Dwarves - Ironically they probably trust it more than the humans, if nothing else, because they've had no expectations and thus been pleasantly surprised to date by wizardly performance to date.
-Panoramia has pretty good fieldcraft, so she won't be impeding the Rangers stealth any. Her ability to create barriers and cover on the go also works well with the lower movement speed of the dwarves.
-Maximilian is on paper, not too different from a dwarf missile unit. Tankyish, accurate shots. However he does not appear to have significant stealth capability, should the rangers opt to stealth deploy. His ability to Enchant Item for performance would probably not be looked on favorably.
Humans - They probably wouldn't like wizarding too much, being the traditionalist, conservative Stirlanders. Still its war.
-Panoramia's fieldcraft works with their stealth. Her particularly overt magic is going to unnerve them however.
-Maximilian's magic basically gives them a sniper that can buff their missile fire. Relatively easy fit.
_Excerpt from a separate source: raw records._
Calculated properties

With r²SCAN, we obtain for Sr₄CuAgN₂ (strontium copper silver nitride) [Amm2] a real part of the dielectric function at 633 nm of 1.8 and an imaginary permittivity ε″ at 633 nm of 13.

DFT results

| Formula | Space group | Case | Theory | Remark | Atomic volume [A^3/atom] | measured |
|---|---|---|---|---|---|---|
| tetragonal Al1 Ba1 Ga2 Zn1 | I-4m2, No. 119 | under uniaxial strain of -1% in the [001] direction | r2SCAN+SOC | - | 22.0 | - |
| tetragonal Ba2 Lu2 O5 | P4/mmm, No. 123 | P = 12 GPa | r2SCAN-L | - | 15.6 | - |
| Ni3InSn2 | P6/mmm | -3% biaxial strain in the (0001) plane | DFT (PBEsol) | - | 16.1 | - |
| hexagonal Cl2 I1 Rb1 | P6_3/mmc, No. 194 | - | r2SCAN+D3(BJ) | - | 45.6 | - |
| tetragonal Cu2 P4 Si1 Sn1 | I-4, No. 82 | - | BEEF-vdW | - | 20.1 | - |
| Ti5Ir | Cmmm | - | hybrid DFT (HSE06) | - | 16.1 | - |
| orthorhombic NaBF4 | - | P = 3 GPa | PBE0 | - | 11.2 | NaBF4 (Cmcm) at ambient pressure: volume 12.11 Å³/atom (diffraction) |
| Ag3CuAl2 | P3m1 | - | PET-OMAD-S (machine-learned potential) | - | 15.6 | - |
| trigonal F3 Lu1 | P-3m1, No. 164 | - | DFT (r2SCAN) | - | 13.8 | - |
| Ag2TiCrS4 | P2/m | - | MACE-MPA-0 (machine-learned potential) | - | 19.7 | - |
| monoclinic S2 Se1 Te2 Zn5 | Cm, No. 8 | (001)-plane biaxial strain: -2% | DFT (r2SCAN) | - | 23.0 | - |
| rhombohedral Hf1 O3 Zn1 | R3c, No. 161 | - | vdW-DF3-opt2 | - | 11.7 | - |
| orthorhombic Ga1 Sc1 Zr4 | Cmmm, No. 65 | - | HSE12s | - | 22.1 | - |
| TiNi2Al3 | P4/mmm | - | GAM | - | 13.3 | - |
| rhombohedral Ag1 Ca2 Mg3 | R-3m, No. 166 | - | optPBE-vdW | - | 26.1 | - |
| Ru3Zn | P4/mmm | - | hybrid DFT (HSE06) | - | 13.4 | - |
| monoclinic wolframite-type CuWO4 | P2/c, No. 13 | (010)-plane biaxial strain: +2% | PET-OMat-S (machine-learned potential) | not the ground state | 11.7 | unstrained CuWO4 (P-1): volume 11.02 Å³/atom (diffraction) |
| tetragonal Ga1 Mg1 Pd2 Sr1 | I-4m2, No. 119 | - | hybrid DFT (HSE06) | - | 21.2 | - |
| monoclinic Fe1 P1 Te1 | P2_1/c, No. 14 | - | hybrid DFT (HSE06) | - | 16.3 | - |
| orthorhombic Ca1 F6 Pb2 | Immm, No. 71 | - | r2SCAN+rVV10 | - | 15.8 | - |
| orthorhombic Ag1 Ba1 Se3 Y1 | Cmcm, No. 63 | - | PET-MAD-S 1.6+D3(BJ) (machine-learned potential) | - | 26.7 | volume 26.36 Å³/atom (diffraction) |
| tetragonal Au1 Hf1 Pt2 | I4/mmm, No. 139 | (001)-plane biaxial strain: +1% | r2SCAN+D3(BJ)-ATM | - | 16.7 | - |
| monoclinic Cu2 Mg1 S1 Se3 Si1 | Cm, No. 8 | - | MACE-MPA-0 (machine-learned potential) | - | 21.7 | - |
| tetragonal B1 Ge2 Ru2 Sr1 | P4/mmm, No. 123 | - | SOGGA | - | 16.0 | - |
| Cd2MgS3 | P63mc | - | r2SCAN+rVV10 | - | 24.2 | - |
| monoclinic Ga2 In2 S3 Se1 | Cm, No. 8 | (100)-plane biaxial strain: +2% | rVV10 | - | 26.4 | - |
| tetragonal Ag1 Cu1 Sc2 Se4 | I-42m, No. 121 | under uniaxial strain of +1.5% in the [001] direction | PET-OMAD-S (machine-learned potential) | - | 25.0 | - |
| triclinic As1 S1 Si1 | P-1, No. 2 | - | vdW-DF3-opt1 | - | 22.6 | - |
| rhombohedral C1 Cd1 N2 | R-3m, No. 166 | under uniaxial strain of +1.5% in the [1-100] direction | DFT (PBEsol) | - | 13.2 | unstrained C1 Cd1 N2 (R-3m): volume 13.10 Å³/atom (diffraction) |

Halflings - Magic, whats the fuss?
-Panoramia's magic's cover is probably a fair chunk more effective when covering halfling sized units.
-Maximilian's magic basically gives them a sniper that can buff their missile fire. Relatively easy fit.
So pretty much all's fine. Can't go TOO badly.
Largely, yes. It's a staggeringly enormous force for the era, drawing from three different species. Belegar is trusting each of the leaders to make decisions themselves rather than trying to implement some sort of top-down grand strategy. The general order of battle is that Belegar and Skaroki's forces are the core, Ulthar and the halflings on one flank, Codrin and Wulfhart on the other, artillery and Kragg in the rear. You and the demigryph knights have no set place, having the mobility to make yourself useful however and wherever you best see fit.
Doctrine: Intitiative!
Traditional grand strategy just isn't going to work well here, given how much of a confused mass this force is. Nobody has the kind of martial education to make sense of it, so I assume he has a map marked:
-Dwarfs. We put them in the middle to bulldoze our way to the enemy slowly and reliably, and also so we can cover the Umgi when they inevitably mess up.
-Artillery. In the back of course. Duh.
-Kragg. Put him far, far away from where stray greenskin arrows can take out an irreplacable treasure. Also with a good view so he can smack down enemy spellcasting.
-Unreliable(read: not dwarf) archery. We put them on the flanks where they can do a lot of damage without being exposed to too much pressure. Then we put the reliable dwarf archers with them so they don't do anything too stupid.
-Dismounted Knights. These guys are like less reliable dwarfs, we put them on one flank without supervision. Even Umgi can't mess up a hammer and anvil, even if they do ride around on those beasts.
-Cavalry. You guys do whatever. You know your jobs, we don't really use any cavalry. Make yourself useful.
-Mathilde - *Scratches head* Well...everyone says you know your stuff. Go do...stuff.
No, I'm reading the whole 'magic resistance goes away if the dwarves have a wizard' thing as wargame balance and not an actual in-universe phenomenon.
Personally I read it as the dwarves voluntarily lowering spell resistances so that the wizard can support them with minor spells below battle magic.